2003 was the year that Mars hung bright and orange in the sky during late summer and autumn. It was the year England won the Rugby World Cup. The year York Minster found it necessary to charge for admission. Richmond in the North Riding was cited as the best place in Britain to find a single man; there are apparently 53% more men than women there – don’t all rush at once. In France the Garden Gnome Liberation Front left 84 stolen gnomes outside a cathedral; a banner read: ‘Free at last’. In 2003 the Princess in Rawdon closed for 3 months, I got a speeding fine in Hull for just breaking the speed limit and the Company I work for was taken over by an American corporation. My elder son started learning to drive and I learnt the meaning of fear. Just another year in the progress of the world. Just another chapter in my life.
Just before Christmas 2003 my wife and I met 14 friends (one-time colleagues of mine – well, the husbands were) for the week-end at the Black Swan in Helmsley in the North Riding. For the record, the service was excellent, the food very good and the price reasonable given that it is an up-market hotel. Helmsley looked lovely. It was sunny and cold, Christmas decorations lit the market square, behind which the castle looms, and the shops were busy. There is a rather fine deli/grocer’s, an interesting second-hand bookshop and plenty of cafes and gift shops. In the evening after dinner we played silly games like charades, took advantage of good wines and laughed a lot. A lovely place to spend a week-end.
The Yorkshire Flag
A farmer in Sproxton made the national news when he found himself in trouble with Ryedale Council for flying a Yorkshire flag on his property. It was, claimed the Council officials who unfortunately had nothing better to do, advertising and therefore illegal. Quite what it was advertising is unclear. Apparently, unless you obtain a licence, you can fly a flag of any country but not of a county. What nonsense. In America state flags are proudly flown everywhere. In Cornwall last summer the county flag was very evident (white cross on black). In France they ignore daft laws. Anyway, Ryedale Council has a potential rebellion on its hands. Many of the villagers are planning to fly the Yorkshire flag too.
Which reminds me that a re-branded hotel in Harrogate put the white blown Yorkshire rose above its entrance. Some local residents and the local paper were scandalised because the rose was upside down. The manager was most apologetic and said that he didn’t realise that there was a right way up. I have to say that until then, neither did I. I know now.

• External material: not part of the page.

false, "strongest_bragg_peak_of_the_cations": 0.313, "barriers_ev": {"electrons": 0.309, "holes": 1.859}, "r2scan_gap_at_one_k_point_ev": 3.008, "largest_force_left_ev_angstrom": 0.076, "structure_from_learned_potential": {"lattice_angstrom": [[9.228, 5.328, 0.0], [-9.228, 5.328, 0.0], [0.0, 0.0, 44.94]], "sites_fractional": [["Si", 0.9944, 0.5003, 0.6092], ["Si", 0.1688, 0.835, 0.6109], ["Si", 0.0036, 0.0066, 0.6112], ["Si", 0.1661, 0.3395, 0.6085], ["Si", 0.3334, 0.6691, 0.611], ["Si", 0.3317, 0.1668, 0.6086], ["Si", 0.4958, 0.4971, 0.6091], ["Si", 0.6692, 0.8325, 0.6124], ["Si", 0.5019, 0.0054, 0.6097], ["Si", 0.6656, 0.3393, 0.6083], ["Si", 0.8346, 0.6713, 0.611], ["Si", 0.8357, 0.17, 0.609], ["C", 0.1655, 0.6674, 0.5969], ["C", 0.3337, 0.0, 0.5959], ["C", 0.1673, 0.1715, 0.5957], ["C", 0.3327, 0.5048, 0.5953], ["C", 0.5021, 0.8366, 0.5978], ["C", 0.4978, 0.3323, 0.5949], ["C", 0.6665, 0.6671, 0.5964], ["C", 0.8338, 0.0009, 0.597], ["C", 0.6678, 0.1702, 0.5958], ["C", 0.8324, 0.5048, 0.5954], ["C", 0.0029, 0.8379, 0.5972], ["C", 0.9986, 0.3363, 0.595], ["Si", 0.1665, 0.6668, 0.5542], ["Si", 0.3332, 0.9996, 0.5537], ["Si", 0.1665, 0.1673, 0.5537], ["Si", 0.3332, 0.5012, 0.5536], ["Si", 0.5006, 0.8337, 0.5545], ["Si", 0.4995, 0.3331, 0.5533], ["Si", 0.6669, 0.667, 0.5543], ["Si", 0.8332, 0.9996, 0.5544], ["Si", 0.6667, 0.167, 0.5536], ["Si", 0.8331, 0.5012, 0.5536], ["Si", 0.0005, 0.8341, 0.5545], ["Si", 0.9997, 0.3338, 0.5533], ["C", 0.1667, 0.5, 0.5399], ["C", 0.3333, 0.8333, 0.5399], ["C", 0.1667, 1.0, 0.5399], ["C", 0.3333, 0.3333, 0.5399], ["C", 0.5, 0.6667, 0.5399], ["C", 0.5, 0.1667, 0.5399], ["C", 0.6667, 0.5, 0.5399], ["C", 0.8333, 0.8333, 0.5399], ["C", 0.6667, 1.0, 0.5399], ["C", 0.8333, 0.3333, 0.5399], ["C", 0.0, 0.6667, 0.5399], ["C", 0.0, 0.1667, 0.5399], ["Si", 0.1667, 0.5, 0.4977], ["Si", 0.3333, 0.8333, 0.4977], ["Si", 0.1667, 1.0, 0.4977], ["Si", 0.3333, 0.3333, 0.4977], ["Si", 0.5, 0.6667, 0.4977], ["Si", 0.5, 0.1667, 0.4977], ["Si", 0.6667, 0.5, 0.4977], ["Si", 0.8333, 0.8333, 0.4977], ["Si", 0.6667, 1.0, 0.4977], ["Si", 0.8333, 0.3333, 0.4977], ["Si", 0.0, 0.6667, 0.4977], ["Si", 0.0, 0.1667, 0.4977], ["C", 0.1667, 0.6667, 0.4837], ["C", 0.3333, 0.0, 0.4837], ["C", 0.1667, 0.1667, 0.4837], ["C", 0.3333, 0.5, 0.4837], ["C", 0.5, 0.8333, 0.4837], ["C", 0.5, 0.3333, 0.4837], ["C", 0.6667, 0.6667, 0.4837], ["C", 0.8333, 0.0, 0.4837], ["C", 0.6667, 0.1667, 0.4837], ["C", 0.8333, 0.5, 0.4837], ["C", 0.0, 0.8333, 0.4837], ["C", 0.0, 0.3333, 0.4837], ["Si", 0.1667, 0.6667, 0.4417], ["Si", 0.3333, 0.0, 0.4417], ["Si", 0.1667, 0.1667, 0.4417], ["Si", 0.3333, 0.5, 0.4417], ["Si", 0.5, 0.8333, 0.4417], ["Si", 0.5, 0.3333, 0.4417], ["Si", 0.6667, 0.6667, 0.4417], ["Si", 0.8333, 0.0, 0.4417], ["Si", 0.6667, 0.1667, 0.4417], ["Si", 0.8333, 0.5, 0.4417], ["Si", 0.0, 0.8333, 0.4417], ["Si", 0.0, 0.3333, 0.4417], ["C", 1.0, 0.5, 0.4278], ["C", 0.1667, 0.8333, 0.4278], ["C", 0.0, 0.0, 0.4278], ["C", 0.1667, 0.3333, 0.4278], ["C", 0.3333, 0.6667, 0.4278], ["C", 0.3333, 0.1667, 0.4278], ["C", 0.5, 0.5, 0.4278], ["C", 0.6667, 0.8333, 0.4278], ["C", 0.5, 1.0, 0.4278], ["C", 0.6667, 0.3333, 0.4278], ["C", 0.8333, 0.6667, 0.4278], ["C", 0.8333, 0.1667, 0.4278], ["Si", 1.0, 0.5, 0.3857], ["Si", 0.1667, 0.8333, 0.3857], ["Si", 0.0, 0.0, 0.3857], ["Si", 0.1667, 0.3333, 0.3857], ["Si", 0.3333, 0.6667, 0.3857], ["Si", 0.3333, 0.1667, 0.3857], ["Si", 0.5, 0.5, 0.3857], ["Si", 0.6667, 0.8333, 0.3857], ["Si", 0.5, 1.0, 0.3857], ["Si", 0.6667, 0.3333, 0.3857], ["Si", 0.8333, 0.6667, 0.3857], ["Si", 0.8333, 0.1667, 0.3857], ["C", 0.1667, 0.6667, 0.3717], ["C", 0.3333, 0.0, 0.3717], ["C", 0.1667, 0.1667, 0.3717], ["C", 0.3333, 0.5, 0.3717], ["C", 0.5, 0.8333, 0.3717], ["C", 0.5, 0.3333, 0.3717], ["C", 0.6667, 0.6667, 0.3717], ["C", 0.8333, 0.0, 0.3717], ["C", 0.6667, 0.1667, 0.3717], ["C", 0.8333, 0.5, 0.3717], ["C", 0.0, 0.8333, 0.3717], ["C", 0.0, 0.3333, 0.3717], ["H", 0.1667, 0.6667, 0.3478], ["H", 0.3333, 0.0, 0.3478], ["H", 0.1667, 0.1667, 0.3478], ["H", 0.3333, 0.5, 0.3478], ["H", 0.5, 0.8333, 0.3478], ["H", 0.5, 0.3333, 0.3478], ["H", 0.6667, 0.6667, 0.3478], ["H", 0.8333, 0.0, 0.3478], ["H", 0.6667, 0.1667, 0.3478], ["H", 0.8333, 0.5, 0.3478], ["H", 0.0, 0.8333, 0.3478], ["H", 0.0, 0.3333, 0.3478], ["Si", 0.9963, 0.4996, 0.9998], ["Si", 0.167, 0.8343, 0.0012], ["Si", 0.9973, 0.9985, 1.0], ["Si", 0.1644, 0.3361, 0.9982], ["Si", 0.331, 0.6666, 0.9997], ["Si", 0.3289, 0.1637, 0.0012], ["Si", 0.4937, 0.497, 0.0002], ["Si", 0.6647, 0.8317, 0.9989], ["Si", 0.4985, 0.0017, 0.9991], ["Si", 0.6654, 0.3417, 0.9999], ["Si", 0.8388, 0.6709, 0.0028], ["Si", 0.8306, 0.1676, 0.9981], ["C", 0.1651, 0.6664, 0.0138], ["C", 0.3335, 0.9994, 0.0145], ["C", 0.1627, 0.1685, 0.0131], ["C", 0.3296, 0.5003, 0.0138], ["C", 0.4989, 0.834, 0.0128], ["C", 0.4957, 0.3326, 0.0144], ["C", 0.6649, 0.6655, 0.0135], ["C", 0.8304, 0.9999, 0.0129], ["C", 0.6651, 0.1698, 0.0126], ["C", 0.8336, 0.5017, 0.015], ["C", 0.0034, 0.8379, 0.0155], ["C", 0.9977, 0.3326, 0.013], ["Si", 0.1664, 0.6664, 0.056], ["Si", 0.3337, 0.9999, 0.0563], ["Si", 0.1657, 0.1675, 0.0557], ["Si", 0.3322, 0.4998, 0.0559], ["Si", 0.4998, 0.8335, 0.0556], ["Si", 0.4994, 0.3333, 0.0562], ["Si", 0.666, 0.6665, 0.0559], ["Si", 0.8327, 0.0001, 0.0555], ["Si", 0.6665, 0.1672, 0.0554], ["Si", 0.8334, 0.4998,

There is something very deep about holly, as an article by Richard Mabey in the Times emphasised. The holly tree is a symbol of continuity and constancy in the country and a holly tree should never be cut down. Dire consequences will result. Planted outside a house, the holly protects against storms, fire and witchcraft. All sorts of customs relate to holly. Historically it was brought into the house as a token offering to bring good luck and overcome winter. At one Yorkshire house, when the Christmas holly is taken down, a leaf is left in every room. In Lancashire one must not burn holly. This reverence and respect presumably results from the holly’s resilience, and the bright red berries among thorns have symbolic association with the Crucifixion.
In the same copy of the Times, writers listed their favourite walks. One chose the four miles of the Hubberholme Triangle north of Buckden in Upper Wharfedale. The walk takes in the village of Hubberholme itself, where the ashes of J B Priestley were scattered – he describes it as ‘one of the smallest and pleasantest places in the world’ – the waterfalls of Cray Gill, views of fells, limestone pavements and a medieval boar-hunting forest. The White Lion at Cray and the George Inn at Hubberholme – real fires and flagstones – are recommended.
The White Lion, Cray
England’s Thousand Best Houses (Allen Lane) by Simon Jenkins has been published. It follows the success of his Thousand Best Churches. It is a beautifully presented book though a little unsatisfying in that one wants to know more about many of the properties. He awards five stars to 20 properties, three of which are in Yorkshire. Harewood House is one – ‘a place of dazzlement, a St Petersburg palace on a Yorkshire ridge’. Castle Howard is another – ‘Vanburgh’s Baroque palace’. The third is Burton Agnes House, seven miles south-west of Bridlington in the East Riding; it is described as ‘the perfect English house’.
In January an American F15E Strike Eagle aircraft, ‘equipped with the latest smart technology’, dropped a dummy bomb on a field in Holme upon Spalding Moor, a few miles south of Market Weighton in the East Riding. The plane was on a training mission from RAF Lakenheath in Suffolk. A spokesman said it was a mistake. No one was around. So that’s alright then.